The UTPR was designed for DCM operation when its control system operates in a multiplier–less dual loop; the reference signal was set according to Equation (7). Measurements were carried out with a 200 MHz Rohde & Schwarz RTM3000 oscilloscope equipped with a power analysis tool. The command signals for the switches were set as mentioned above; the main switch (Q₁) receives the $PWM$ signal, the upper switch (Q₂) is active during the positive line cycle and, therefore, receives the $\overline{PWM}\&sign\left(v_S\left(t\right)\right)$, and the lower switch (Q₃) is active at the negative line sequence and acquire $\overline{PWM}\&\overline{sign\left(v_S\left(t\right)\right)}$. The command signals for all switches are presented in Figure 9.

The UTPR principle of operation is similar to that of all switch–mode power supplies, where the inductor is charged during ON time. It delivers the accumulated energy to the output capacitor and the load during the discharge time, as explicit in Figure 10. The specific frame was taken during the positive line sequence where the inductor current is positive, and the output capacitor voltage is negative concerning the line neutral.

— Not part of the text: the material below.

{"pure": 2620, "1e17 per cm³": 2590, "1e18 per cm³": 2430, "1e19 per cm³": 1740, "1e20 per cm³": 643, "1e21 per cm³": 184}, "defects_per_cm3_that_lower_it_by": {"a tenth": 1.6e+18, "half": 2.3e+19}, "with_1e20_defects_per_cm3": {"fall_at_300_K_percent": 75, "added_thermal_resistivity_at_300_K_m_K_per_kW": 1.2, "conductivity_at_300_K_with_part_of_the_scattering_W_per_m_K": {"the change of mass alone": 694, "the change of the bonds alone": 937}, "other_conductivities_W_per_m_K": {"at 200 K": {"pure": 5780, "with_defects": 1010}, "at 400 K": {"pure": 1750, "with_defects": 563}, "at 600 K": {"pure": 1080, "with_defects": 484}, "with boundaries that limit free paths to 20 nm, at 300 K": {"pure": 79.2, "with_defects": 65.0}, "with boundaries that limit free paths to 100 nm, at 300 K": {"pure": 322, "with_defects": 181}, "with boundaries that limit free paths to 1000 nm, at 300 K": {"pure": 1290, "with_defects": 357}}, "below_which_half_of_the_heat_is_carried_by_relaxation_times_at_300_K": {"frequency_THz": {"pure": 13, "with_defects": 10}, "free_path_nm": {"pure": 620, "with_defects": 250}}, "mean_scattering_rates_of_phonons_at_300_K_per_ns": {"4 THz": {"by_the_defects": 2.3, "by_their_mass_alone": 1.0, "by_their_bonds_alone": 0.26, "in_the_pure_crystal": 3.8}, "6 THz": {"by_the_defects": 130, "by_their_mass_alone": 8.4, "by_their_bonds_alone": 1.5, "in_the_pure_crystal": 7.0}, "8 THz": {"by_the_defects": 180, "by_their_mass_alone": 62, "by_their_bonds_alone": 5.8, "in_the_pure_crystal": 11}, "12 THz": {"by_the_defects": 49, "by_their_mass_alone": 320, "by_their_bonds_alone": 150, "in_the_pure_crystal": 17}, "16 THz": {"by_the_defects": 91, "by_their_mass_alone": 83, "by_their_bonds_alone": 130, "in_the_pure_crystal": 19}, "24 THz": {"by_the_defects": 110, "by_their_mass_alone": 74, "by_their_bonds_alone": 96, "in_the_pure_crystal": 38}}}, "resonance": {"frequency_THz": 6.8}, "the_guest's_neighbours": [{"to": "4 C", "distance_Å": 1.81, "stretching_constant_eV_per_Å2": 19.5}], "C's_neighbours_in_the_pure_crystal": [{"to": "4 C", "distance_Å": 1.53, "stretching_constant_eV_per_Å2": 15.6}], "principal_stiffnesses_against_moving_that_atom_alone_eV_per_Å2": {"Zn": [29.8, 29.8, 30.0], "C in the pure crystal": [48.9, 48.9, 48.9]}}, "PBEsol": {"mean_conductivity_at_300_K_without_free_carriers_W_per_m_K": {"pure": 2320, "1e17 per cm³": 2290, "1e18 per cm³": 2150, "1e19 per cm³": 1560, "1e20 per cm³": 592, "1e21 per cm³": 167}, "defects_per_cm3_that_lower_it_by": {"a tenth": 1.6e+18, "half": 2.5e+19}, "with_1e20_defects_per_cm3": {"fall_at_300_K_percent": 74, "added_thermal_resistivity_at_300_K_m_K_per_kW": 1.3, "conductivity_at_300_K_with_part_of_the_scattering_W_per_m_K": {"the change of mass alone": 636, "the change of the bonds alone": 870}, "other_conductivities_W_per_m_K": {"at 200 K": {"pure": 5090, "with_defects": 928}, "at 400 K": {"pure": 1550, "with_defects": 519}, "at 600 K": {"pure": 955, "with_defects": 440}, "with boundaries that limit free paths to 20 nm, at 300 K": {"pure": 79.4, "with_defects": 64.9}, "with boundaries that limit free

In the boost mode, experimental results display an input voltage of $V_s=230 \mathrm{Vrms}$, an output capacitor voltage of $v_o=400 \mathrm{V}$, and a load voltage of $v_{load}=800 \mathrm{V}$, as shown in Figure 11a. In buck mode, under the same grid supply voltage, the output voltage was $v_o=37.5 \mathrm{V}$, and the load voltage was $v_{load}=75 \mathrm{V}$. In both cases, the inductor current envelope allows the input–voltage shape, as shown in Figure 11b. The power factor is near unity ($PF=0.97$), as indicated in Figure 11c. Although the UTPR runs at a multiplier–less dual loop, the inductor current shape is sinusoidal, an inherent feature of the buck–boost converter.

Bidirectional SW has multiple implementation methods; each topology’s component count, conduction losses, and static losses differ. The main SW (Q₁—connected to the source $v_S$) could be implemented by the SWs from Figure 2a, Figure 2b, or Figure 2c (but not by Figure 2d). The static and dynamic losses and the control instructions for each case are presented in Table 2. The upper and lower SWs (Q₂ and Q₃, respectively) are suitable for use by all SWs, as shown in Figure 2. The static and dynamic losses, alongside the control instructions for each case, are presented in Table 2.